Adam Grant is a professor at Wharton and a frequent TED talk presenter. In Think Again, Grant details the results of research that were surprising even to him. He has discovered that people who are willing to listen to opposing opinions and be flexible in their thinking are often the most successful. The book is divided into three sections: individual rethinking, business flexibility, and building organizations of lifelong learning. The very best academics are eager to listen to opposing opinions and are willing to admit that they were wrong. They are thrilled to find new insights. The most successful managers will readily unlearn and re-learn processes and strategies in order to keep their teams producing at the top level. Any group of people who remain curious and open-minded will grow and flourish, rather than becoming stale and rigid.
When I first heard of this new book, I was intrigued, since I am beginning what will be a few years of transition in my life. The book turned out to be somewhat more business-focused than I had anticipated, but it is an enjoyable read with many universal applications. Grant is a young father of three, and his illustrations include relatable stories of family life.
The ability to change his mind is why you know who Steve Jobs was, but you probably don’t know who Mike Lazaridis is, even though he was a smashing success before Apple made it big. Lazaridis and his colleague, Douglas Fredin, invented the Blackberry, the very first hand-held data device. When the iPhone came along, Lazaridis thought it was ridiculous to think that people would want to tap on glass instead of using a real keyboard, as on the Blackberry. Besides, no one would want to use a hand-held device for personal things; it was only meant for business emails– and that was the end of the Blackberry. On the other hand, Steve Jobs was happy with the success of the iPod for music and the iPhone for talk and text. However, when his team was enthusiastic about putting music on the iPhone, he agreed, even though it would mean the slow death of the iPod. The company he was building continued to expand as they stayed open to even more creative ideas, evolving and thriving.
Grant gives many other stories of success through flexibility. He devotes a section to persuading others to think as you do, and the key ingredient is listening more than we talk. That’s a tough one for those of us who love to talk! One of his discoveries concerning lifelong learning is that we do not necessarily learn best the way we enjoy the most. Study participants who were most comfortable and content listening to lectures did not always retain the information as well as they did when asked to perform experiments or conduct research and compile reports. In other words, venture outside of your comfort zone to learn new skills or fields of research.
It is encouraging to see books like Think Again being published at this critical time. Our culture has become reactionary to the point of violence, as we have seen over the past year, and it is time to take a step back, cool down, and listen. Our sources of information seem to lack any attempt at neutrality, so even our input is already tainted.

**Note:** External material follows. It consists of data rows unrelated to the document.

Simulation summary

Formula	Space group	Case	Functional	Ionization potential (IP) [eV]
sodium strontium orthoborate (1 0 0)	P21/c, #14	O-terminated, with O and NaSrB beneath, from the bulk band edges	HSE	6.43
At the PET-OMat-S (machine-learned potential) level, NbCoP (P-62m) shows an incompressibility of 207 GPa.
At the PET-MAD-S 1.6 (machine-learned potential) level, Ir substituting for Pt (site 3 of 4) in Mg2RuPt9 (P4/mmm) (1 in 18) shows an energy of substitution of 0.68 eV.
According to AM05, a Hf substitutional on Y in Y<sub>2</sub>ScTe<sub>2</sub> (P4/mbm) (1 of 12 replaced) (remark: doubtful: it includes the strain energy of another functional's geometry) has an energy of substitution of 1.45 eV.
At the HSE level, the (110) facet of TiIrO<sub>4</sub> (I4<sub>1</sub>md) (thickness t = 4.6 Å) (remark: doubtful: it includes the strain energy of another functional's geometry) shows a surface energy σ of 1.47 J/m^2.
According to r2SCAN-L, Y<sub>2</sub>GeAs (Cmcm) has a mean density of states in a window of roughly ±0.2 eV centred on E<sub>F</sub> of 0.345 states/eV per atom.
According to HSEsol, LaAlPbGe (P3m1) has a cell volume per atom of 25.9 Å3/atom.
At the HSE level, a neutral N vacancy (next to 6 W) in NbW<sub>4</sub>CrN<sub>6</sub> (P-6m2) (cell size N<sub>atoms</sub> = 48) (remark: not the ground state; doubtful: the cells may differ in a second way, such as a distortion that only some of them made, so their differences needn't come from the stated change) shows a mean density of states in a window of roughly ±0.4 eV centred on E<sub>F</sub> of 0.283 states/eV per atom, a spin polarisation near the Fermi level of -1.76 %, a total magnetic moment per cell of 12.78 Bohr magnetons and a largest on-site spin moment of 2.952 Bohr magnetons.
At the GFN1-xTB (tight binding) level, CuAgZnBr<sub>4</sub> (P222) (remark: doubtful: it relaxed to a cell whose proportions differ from the given one's by over 8%) shows an incompressibility of 19 GPa.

{"compound": "VNa3SSe3", "space_group": "R3m, rhombohedral", "method": "DFT-HSE06", "calculated VBM–CBM gap [eV]": 2.66}
{"compound": "V4Ta3", "space_group": "I4/mmm, tetragonal", "method": "DFT-PBEsol", "formation energy [eV per atom]": 0.03}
Computed values

## Cu3GaLa3 (Cmcm)
DFT (r2SCAN) results
average QTAIM charge of La: 1.15 e
average QTAIM charge of Cu: -0.86 e
average QTAIM charge of Ga: -0.86 e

DFT results

* bilayer InTeBr: r2SCAN+rVV10 (remark: this method failed a lab check: normal stiffness) normal stiffness 32.6 GPa/nm
* Au(111) [Fm3̄m]/KAgO(101) [I4/mmm] interface: r2SCAN+rVV10 with HSE06 band edges (remark: this method failed a lab check: a barrier's change between two metals on one substrate) n-type Schottky barrier 1.63 eV, p-type Schottky barrier 1.33 eV
* Pb₂O₃(100) [P2₁/c] grown on Sb₂S₃(100) [Pnma]: r2SCAN+rVV10 with HSE06 band edges VBO (Pb₂O₃ − Sb₂S₃) -1.30 eV, CBO (Pb₂O₃ − Sb₂S₃) -1.10 eV
* WC(112̄0) [P6̄m2]/CdCl₂(0001) [R3̄m] interface: r2SCAN+rVV10 with HSE06 band edges (remark: this method failed a lab check: a barrier's change between two metals on one substrate) n-type Schottky barrier 0.434 eV, p-type Schottky barrier 4.43 eV
* CdS(110) [F4̄3m] grown on Rb₂Se(110) [Fm3̄m]: r2SCAN+rVV10 with HSE06 band edges VBO (CdS − Rb₂Se) -0.318 eV, CBO (CdS − Rb₂Se) -0.839 eV
* ScZr2In (space group I4/mmm): DFT-r2SCAN bulk elastic modulus 87 GPa
* CdTe(100) [F4̄3m] grown on Mg₂NF(001) [I4₁/amd]: r2SCAN+rVV10 with HSE06 band edges VBO (CdTe − Mg₂NF) 0.780 eV, CBO (CdTe − Mg₂NF) -1.60 eV
* Cu(111) on LaScO3(100) (orthorhombic perovskite structure): r2SCAN+rVV10 with HSE06 band edges n-type Schottky barrier 2.48 eV
* Ru(101̄0)/monolayer GeSe junction: r2SCAN+rVV10 with HSE06 band edges (remark: the sheet didn't stay whole; this method failed a lab check: a barrier's change between two contacts, against spectra) n-type Schottky barrier 0.499 eV, p-type Schottky barrier 1.37 eV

It is so important to read beyond the headlines and to have real conversations with people with opposing viewpoints in order to understand one another’s thinking and to work toward peace and cooperation. On an individual level, we need to live a larger life, keep learning new things, and remain open to creativity and discovery. We can do so much better than this.
Disclaimer: I listened to a library audiobook of this title, read by the author. Opinions expressed are solely my own and may not reflect those of my employer or anyone else.